Building Cloud Apps with Civo and Docker Part V: Managing State

Written by: Lee Sylvester
12 min read

Over the past four articles, you've seen how to distribute a Docker application across multiple nodes and load balance it. This was performed using Docker Swarm and Kubernetes. These techniques are powerful and increase the availability and fault tolerance of your applications. However, up until now, none of the examples explained managing state.

In this article, you'll take a look at how state can be handled with Kubernetes as well as a little theory for tackling bigger and more complex applications.

What Is State?

In case you're new to this, it helps to identify what state actually is.

When creating the examples in the previous articles, each of the nodes were agnostic of both user and application-based information. The containers created were simply processing handlers. Information went in one end and came out transformed; a simple request -> response transaction.

In the wild, very few applications in their entirety function in this way. While we endeavor to make microservices as stateless as possible, an application on the whole has many elements of state, such as database files, uploaded user assets, user session files, etc.

When dealing with state in a microservice application, state should be reduced to as few services as possible. If multiple services utilize the same data, then that data should be extracted to a single independent service, allowing other interested services access to the data.

Categorizing State

While state can be categorized into multiple types, such as database data, static assets, user assets, log files, user session files, etc., it helps instead to consider the state in terms of availability. At its root, state is usually either remote or local data and exists either ephemerally or physically (in memory or on disk). By grouping data into as few categories as possible, you are then able to reduce the necessary resources required to serve this information.

For instance, providing a stored file resource for logs, user assets and static assets means requiring fewer marshalling services (those services in charge of managing such files) as well as fewer attached storage mediums when spaced over a cluster of nodes.

The caveat of this approach is with regard to black-box data. Databases, for instance, will typically run independently of other services in larger applications and, as they will require direct management of their files, will likely warrant an independent file storage medium.

Ultimately, the strategy you leverage will be unique to your application's requirements. Since application state requirements can vary wildly, this will be an important consideration at every stage of your development.

Managing State: an Example

Any physical state in your application will require file storage space. With Docker, this means using volumes.

### WHAT YOU SHOULD DO:
According to the article on managing state with Civo and Docker, what does using file storage space for physical state mean using with Docker?

### STUDY MATERIAL:
r2SCAN run on Pt2IrZn [Cmmm], on the lattice of Pt2NiZn finished: average nearest-neighbour interatomic distance = 2.629 angstrom, mean bond length between the Ir site and its 12 nearest neighbours = 2.680 angstrom
r2SCAN run on monoclinic ordered Ga0.5Al0.5As [P2/m], on the lattice of GaAlP2 finished: average nearest-neighbour interatomic distance = 2.373 angstrom, mean bond length between the As site and its 4 nearest neighbours = 2.376 angstrom
r2SCAN run on Rb4SiCN4 [C2/m], on the lattice of K4SiCN4 finished: average nearest-neighbour interatomic distance = 1.958 angstrom, mean distance between the Rb site and its first-shell neighbors = 2.925 angstrom
r²SCAN+D3(BJ) run on orthorhombic silicon carbide [Cmmm], +2.25% shear strain between [010] and [100] finished: average nearest-neighbour interatomic distance = 1.620 angstrom, shortest C nearest-neighbour distance = 1.370 angstrom, longest C–neighbour distance in the first coordination sphere = 1.370 angstrom
PBEsol run on orthorhombic Ag2IrCuAl2 [F222], on the lattice of Ru2IrCuAl2 finished: average nearest-neighbour interatomic distance = 2.476 angstrom, mean distance between the Ag site and its first-shell neighbors = 2.582 angstrom
r2SCAN run on monoclinic SrLi2GeS2Se2 [C2], +2% biaxial strain in the (001) plane, other dimensions held finished: average nearest-neighbour interatomic distance = 2.450 angstrom, shortest Sr nearest-neighbour distance = 3.186 angstrom, longest Sr–neighbour distance in the first coordination sphere = 3.354 angstrom
r2SCAN run on rhombohedral In2Al5As4Bi3 [R3m], on the lattice of In2Al5As4Sb3 finished: average nearest-neighbour interatomic distance = 2.535 angstrom, mean bond length between the Bi site and its 4 nearest neighbours = 2.718 angstrom
r2SCAN run on Sr4AlGa3O10 [Fmm2], on the lattice of Ca4AlGa3O10 finished: average nearest-neighbour interatomic distance = 1.927 angstrom, mean bond length between the Sr site and its 7 nearest neighbours = 2.458 angstrom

Computed values

When gaseous PdH (name: palladium monohydride) is calculated with ωB97M-V//ωB97X-D3(BJ), the Pd 4d share of the extra electron's orbital in the relaxed anion is 40 %, the Pd 5s share of the extra electron's orbital in the relaxed anion is 37 %, the H 1s share of the extra electron's orbital in the relaxed anion is 15 %, the share of the extra electron's orbital in the relaxed anion that lies outside the free atoms' occupied shells is 9 % and the root-mean-square radius of the extra electron's orbital in the relaxed anion is 1.9 Å.
We ran ωB97M-V//ωB97X-D3(BJ) on gaseous PdO (name: palladium monoxide) and found that its Pd 4d share of the extra electron's orbital in the relaxed anion is 34 %, its Pd 5s share of the extra electron's orbital in the relaxed anion is 30 %, its O 2p share of the extra electron's orbital in the relaxed anion is 18 %, its share of the extra electron's orbital in the relaxed anion that lies outside the free atoms' occupied shells is 18 % and its root-mean-square radius of the extra electron's orbital in the relaxed anion is 1.8 Å.
When gaseous Pd(acac) (name: (acetylacetonato)palladium) is calculated with ωB97M-V//ωB97X-D3(BJ), the Pd 4d share of the extra electron's orbital in the relaxed anion is 82 %, the O 2p share of the extra electron's orbital in the relaxed anion is 12 % and the root-mean-square radius of the extra electron's orbital in the relaxed anion is 1.4 Å.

compound, symmetry, system, theory, remark, volume [Å³/atom], experiment
PdAgZnGa, F-43m, -, optB88-vdW, -, 15.9, -
rhombohedral Al4 C1 Cl6 O1, R3m, pressurized to 2 GPa, HSE06+D3, -, 23.9, -
tetragonal Ag8 Ta1, I4/mmm, pressurized to 2 GPa, MACE-MPA-0 (machine-learned potential), -, 17.8, -
triclinic O11 Sb4 Ta2, P-1, -, r2SCAN, -, 14.7, -
monoclinic As1 Ca1 P1 Rb2 Sr1, Pm, +1.5% [100] uniaxial strain, PBEsol, -, 35.4, -
monoclinic C1 Cl3 F3 Sn1, C2/m, -, PET-MAD-S 1.6+D3(BJ) (machine-learned potential), -, 23.2, -
C16H22Br6F2N2Pb, P-1, -, r2SCAN+D3(BJ), -, 12.4, -
monoclinic Co1 Ni2 Pd1 Si4, Pm, -, GFN1-xTB (tight binding), -, 13.8, -
tetragonal Fe1 Ni1 Pd2, P4/mmm, ε_biax = +2% in the (001) plane, r2SCAN, -, 13.4, -
monoclinic Ag1 Ga1 O8 Se2, C2/m, +3.6% [001] uniaxial strain, PBEsol, -, 13.9, -
CsRbMgPb, Ama2, -, PET-MAD-S 1.6 (machine-learned potential), -, 48.4, -
monoclinic As1 Se2, C2, -, rev-vdW-DF2, doubtful: it relaxed to a cell whose proportions differ from the given one's by over 8%, 25.0, -
monoclinic Al1 P1 Rb1, C2/m, -1.6% [010] uniaxial strain, r2SCAN, -, 25.7, -
BiTeSe3, P21/m, at 0.5 GPa, BEEF-vdW, -, 32.9, -
Pb4Zn2S3Se3, C2/m, -, PBEsol, -, 23.9, -
monoclinic Ag5 Ni3, P2/m, -, N12, -, 14.5, -
monoclinic Cd4 Hg1 Se5 Te1 Zn1, Cm, +3% [001] uniaxial strain, r2SCAN, -, 29.1, -
rhombohedral Au2 Ga2 La1 Mg2, R-3m, -, SCAN+rVV10, -, 20.6, -
cubic Ni1 V1, Pm-3m, -, rev-vdW-DF2, -, 12.1, -
Ni13CoIr2, P4/mmm, -, PBEsol, -, 11.0, -
orthorhombic Ca1 Cu2 O3, Pmmn, -1.5% [100] uniaxial strain, HSE06, -, 12.3, -
CaCdNb4O12, C2/m, -0.5% uniaxial strain along [010], PBEsol, -, 12.8, -
trigonal Al6 As1 N2 P3, P3m1, ε_biax = -1% in the (0001) plane, SCAN+rVV10, -, 16.8, -
orthorhombic Ag2 Au9 Cu1, Cmmm, -, r2SCAN, -, 17.0, -
tetragonal Ba5 Bi2 O1 Se1, P4/mmm, -, PBEsol, -, 36.6, -
Au2CoSn, Fm-3m, -, optPBE-vdW, not the ground state, 18.2, -
cubic Nb1 S3 Sr1, Pm-3m, -, LDA+SOC, -, 21.8, -
rock-salt SnS, Fm-3m, -, LC-ωPBE, -, 23.6, volume = 24.39 Å³/atom (diffraction)
hexagonal Mo1 Ni7, P-6m2, -, MS-B86bl, -, 11.0, -
ilmenite-type LiNbO3, -, +1.5% [1-100] uniaxial strain, PET-OMat-S (machine-learned potential), -, 11.7, unstrained LiNbO3 (R-3): volume = 11.26 Å³/atom (diffraction)
RbPbRhF6, F-43m, at 4 GPa, LDA, -, 12.9, -
rhombohedral Cd3 Hg2 S4 Te1, R3m, ε_biax = +2.25% in the (10-10) plane, PBEsol, -, 27.2, -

DFT results

Q: What does rev-vdW-DF2 give for Ru(CH2CHCHCH2)(PhEt) adsorbed on Ru(0001) (PhEt: ethylbenzene) (remark: this method missed its lab check on binding energies)?
A: The harmonic Gibbs free energy of adsorption at 10 Pa and 200 °C is -2.05 eV, the harmonic Gibbs free energy of adsorption at 10 Pa and 300 °C is -1.75 eV and the harmonic Gibbs free energy of adsorption at 10 Pa and 400 °C is -1.45 eV.

Task: estimate the HSE06 result for P_S–V_S complex with both defects in the same S plane of free-standing monolayer 2H-MoS2 (remark: such values missed their lab check).
Answer: (-/2-) double acceptor level above the valence band 2.64 eV, (-/2-) double acceptor level below the conduction band -0.42 eV and Fermi-level position of the -1/-2 charge-state transition, with the vacuum level as zero -3.74 eV

Task: estimate the PBE0-D3(BJ)/SMD//B3LYP-D4 with no outer waters result for the aqueous conversion of [Bi(C2H8N2)(H2O)5]³⁺ (distorted pentagonal bipyramidal, singlet, ligand bound by 2 amine N) to [Bi(C2H9N2)(OH)(H2O)4]³⁺ (pentagonal pyramidal, singlet, ligand bound by 1 amine N, protonated at amine N) (balanced by liquid water; ligand, in any protonation state: ethylenediamine) (remark: not checked against measurements).
Answer: standard free energy change ΔG° at 25 °C 6.1 kJ/mol

Q: What does transition-state theory on PBE0-D3(BJ) give for the gas-phase reaction IrF5 + H2 → IrHF4 + HF (remark: not checked against measurements; oxidative addition wasn't searched)?
A: The log10(k_obs/s⁻¹) under pseudo-first-order conditions, 100 Pa co-reactant, 200 °C is 4.1, the log10(k_obs/s⁻¹) under pseudo-first-order conditions, 100 Pa co-reactant, 300 °C is 3.9 and the log10(k_obs/s⁻¹) under pseudo-first-order conditions, 100 Pa co-reactant, 400 °C is 3.9.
LDA gives Ga₃Al₃Sb₂PAs₃ in Cm a volume per atom of 23.9 Å3/atom.

N12 gives In₃Al₄P₂As₅ in Cm a volume per atom of 23.7 Å3/atom.

r2SCAN gives Cs₂RbFeF₆ in Fm3̄m a volume per atom of 19.6 Å3/atom.

EAM (force field) predicts that Ti₃Pt₅Ag₄ in Cm has a volume per atom of 16.0 Å3/atom.

PBEsol predicts that SrCaPd2CuGe3 in P1 has a volume per atom of 19.6 Å3/atom.

PBEsol gives Au₃In₄Sn₂ in I4̄m2 a volume per atom of 23.8 Å3/atom.

MACE-MPA-0 (machine-learned potential) gives Cr₃W₃Os₂S₈ in P1 a volume per atom of 14.9 Å3/atom.

PBEsol gives Sr₅CaHfO₈ in Immm a volume per atom of 16.6 Å3/atom.

SevenNet-0+D3(BJ) (machine-learned potential) predicts that As₂OSeS in C2/m has a volume per atom of 20.0 Å3/atom.

r²SCAN+D3(BJ) predicts that Sb₂ScBiSe₃Te₃ in Pm has a volume per atom of 29.8 Å3/atom.

r2SCAN gives Ti₆O in Cmmm a volume per atom of 15.0 Å3/atom. Measurements on Ti6O (P-31m) find a volume of 15.43 Å³/atom (diffraction).

rVV10 gives HfSnTe2 in P4mm a volume per atom of 27.5 Å3/atom.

{"formula": "Sc4GeS3", "sg": "I4/mmm", "case": "(100) surface, 10.5 Å film", "xc": "DFT (r2SCAN)", "surface formation energy [J/m2]": 0.68}
{"formula": "CdHg2Zn2Se5", "sg": "Imm2", "case": "(010) surface, 4.2 Å film", "xc": "PET-MAD-S 1.6 (machine-learned potential)", "surface formation energy [J/m2]": 0.27}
Computed values

At the PBE level, alpha-NaS (P6̄2m, hexagonal) (under 0.5 GPa pressure) shows a ΔV/V0 of -1.772 %.
According to MACE-MPA-0 (machine-learned potential), lead lanthanum niobium oxide (Pb₂LaNbO₆) (P4/mmm, tetragonal) has an E_f of -2.0 eV atom⁻¹.
According to PBEsol, double perovskite Sr₂FeCoO₆ (Fm3̄m, cubic) has an E_f of -2.0 eV atom⁻¹.
At the PBE0 level, BaSrTi2O6 (P4mm) (+1.2% uniaxial strain along [100]) shows a calculated minimum direct band gap of 4.479 eV. In the lab, BaSrTi2O6 (alloy, Pm-3m) shows a smallest direct gap of 3.96 eV (film, optical transmittance).
According to MACE-MPA-0 (machine-learned potential), the Ca-Ti-Fe compound CaTiFe₄ (F4̄3m, cubic) has a compression modulus of 111 GPa.
At the rev-vdW-DF2 level, 2H-NbTe2 (P63/mmc) shows a volume of 27 Å³/atom. Experiment gives NbTe2 (C2/m) a volume of 26.20 Å³/atom (diffraction).
At the HSE06+D3(BJ) level, CdZnSSe (P3m1, trigonal) shows a calculated minimum direct band gap of 1.901 eV. In the lab, Cd0.5Zn0.5S0.5Se0.5 (wurtzite, P63mc) shows a band gap of 2.43 eV (film, 300 K, optical transmission).
At the LDA level, MnFe3 (C2/m) shows a density of states within about 0.2 eV of the Fermi energy of 1.633 states/eV per atom and an average Fermi velocity of 2.948 10⁵ m/s.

DFT results

According to r²SCAN, CaTlO6I [P312] has an incompressibility of 94 GPa.

According to LAK, WTa<sub>2</sub>Mo<sub>2</sub>C<sub>5</sub> [R3m, #160] (remark: doubtful: it includes the strain energy of another functional's geometry) has a heat of formation of -0.11 eV atom⁻¹.

According to optB88-vdW, HfTa<sub>3</sub>Nb<sub>2</sub>Ru<sub>6</sub> [P4mm, #99] (remark: doubtful: it includes the strain energy of another functional's geometry) has a heat of formation of -0.34 eV atom⁻¹.

At the HSE06 level, zinc oxide [P3m1, #156] ((0001) biaxial strain, ε = +2.4%) shows an optical reflectivity at a wavelength of 589 nm of 11.90 %, a RI at 589 nm of 2.053, a k at 589 nm of 0.000, a RI at 193 nm of 1.900 and a k at 193 nm of 0.360. In experiments on unstrained ZnO (wurtzite, P63mc), the refractive index is 2.029 (one of two listed values).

DFT results

At the RPBE level, diffusion of the Si vacancy along the coincidence interface of tetragonal WSi2(110) with Ta-terminated WC-type TaN(0001) (4:9 coincidence cell, rotation angle 0.2°, TaN strained by 3.1% and 2.3%) (remark: the same calculation in r2SCAN missed its lab check; an idealized interface) shows an energy of the defect at the boundary minus that of the same defect in bulk WSi₂ of -1.17 eV.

Calculated properties

DFT (PBEsol) predicts that NbTaTiN$_{3}$ (C2/m) has a V/N of 10.1 A^3/atom.
r2SCAN0 predicts that VNa$_{2}$O$_{3}$ (Cmc2$_{1}$) has a calculated bandgap energy of 4.11 eV.
PBE0@PBE predicts that chalcopyrite ZnSiAs$_{2}$ has a calculated bandgap energy of 2.37 eV. Experimentally, it has a band gap of 1.7 eV (chalcopyrite, 298 K).
LAK gives Mo$_{4}$Se$_{5}$S$_{3}$ (Cm) (+1% uniaxial deformation along [010], cell otherwise fixed) a calculated minimum vertical band gap of 1.574 eV.
r2SCAN meta-GGA predicts that SnNiIn$_{2}$ (Fm$\bar{3}$m) has a V/N of 21.3 A^3/atom.
PBEsol0 predicts that SnTiS$_{3}$Se (P3m1) (biaxially strained by -4.5% in the (0001) plane) (remark: doubtful: the run may have ended in a false, metastable or unconverged electronic or spin state) has a calculated bandgap energy of 0.00 eV.
PBE0 gives InTaS2Se2 (Pm) (+1% biaxial strain in the (100) plane, other dimensions held) a calculated minimum vertical band gap of 1.598 eV.
r2SCAN+D4 gives Cs3Rb2Cl5 (P4/mmm) (remark: doubtful: it includes the strain energy of another functional's geometry) a formation energy from the elements of -2.24 eV per atom.
DFT (PBE) predicts that SnSi5C2Ge4 (Cm) has a cell parameter a of 16.36 Å, a lattice constant b of 3.740 Å, a lattice parameter c of 7.538 Å, a mass density of 4.245 g/cc, a mean distance to the closest neighbouring atom of 2.149 Å and an angle β between the conventional lattice vectors a and c of 103.3 degrees.
DFT (PBE) predicts that CuPt-type GaInAs$_{2}$ has a V/N of 26.7 A^3/atom.
DFT (PBE) predicts that a two-dimensional (2D) nanosheet of SnZrTe$_{4}$ (isotropic in-plane strain of +2%) has a mean distance to the closest neighbouring atom of 2.937 Å, a thickness t measured between outermost atomic centres of 3.506 Å, a shortest bond length from Zr to its first coordination sphere of 2.922 Å and a longest Zr bond length in the first coordination shell of 2.936 Å.
DFT (PBEsol) gives CoAl (Pm$\bar{3}$m) (using the SiCo cell parameters) a net spin moment of 0.00 Bohr magnetons per atom.
MACE-MPA-0 (machine-learned potential) gives NiAl$_{3}$ (Pm$\bar{3}$m) a V/N of 13.8 A^3/atom.
DFT (PBE) predicts that LaLi$_{3}$PSb (P3m1) (using the Li$_{3}$LaPAs cell parameters) has a lowest ω$_{opt}$(Γ) (< 0 if imaginary) of 103.9 1/cm.
DFT (PBEsol) predicts that AgCu2Al3 (P2/m) (+1.5% shear strain between [100] and [010]) (remark: doubtful) has a shearing stress of 0.471 GPa.
PET-OMat-S (machine-learned potential) gives Mo$_{2}$Ti$_{2}$CN$_{3}$ (P3m1) a formation energy from the elements of -0.80 eV per atom.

Computed values

1. La8N4Te3Se3 (Pm): revPBE calculated E_gap 0.7 eV
2. SnGeN2 (I-42d), under 9 GPa: DFT-PBE volume strain εV -8.109 %
3. HfZr2TiS8 (Amm2): vdW-DF (remark: doubtful: it relaxed to a cell whose proportions differ from the given one's by over 8%) formation energy per atom -1.7 eV per atom
4. SrCaF4 (P4/mmm): PET-MAD-S 1.6 (machine-learned potential) formation energy per atom -4.3 eV per atom
5. Ca3SiSe (Imma), biaxially strained by -3% in the (001) plane: GLLB-SC calculated smallest direct gap 1.199 eV
6. MnWSb2 (P-3m1), under 4.5 GPa: MACE-MPA-0 (machine-learned potential) volume per atom 19 Å3/atom
7. HfVMo2 (P2/m): DFT-PBE volume per atom 16 Å3/atom
8. rock-salt NaBr, under 8 GPa: DFT-PBEsol (remark: without LO-TO splitting) highest phonon wavenumber at q = 0 (without LO–TO splitting) 221 cm^-1 [lab value: NaBr (Fm-3m): highest zone-centre phonon = 135 cm⁻¹ (film, far-infrared transmission)]
9. TiMo4Cr3N8 (P3m1): MACE-MPA-0 (machine-learned potential) K0 358 GPa
10. GaAlN2 (P3m1), uniaxial strain ε = +1.5% along [1-100]: DFT-PBEsol (remark: without LO-TO splitting) highest phonon wavenumber at q = 0 (without LO–TO splitting) 695 cm^-1
11. Ni2InSb (Fm-3m), at 8 GPa: DFT-PBEsol unit-cell parameter a 6.186 Å, crystal density 9.933 g/cc, mean nearest-neighbor separation 2.678 Å, shortest bond length from In to its first coordination sphere 2.679 Å, first-shell In bond distance (max.) 2.679 Å, volume strain εV -5.457 %
12. SrZn2Sb2 (P-3m1): DFT-PBEsol volume per atom 26 Å3/atom [lab value: volume = 27.06 Å³/atom (diffraction)]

### TASK ANSWER:
Volumes.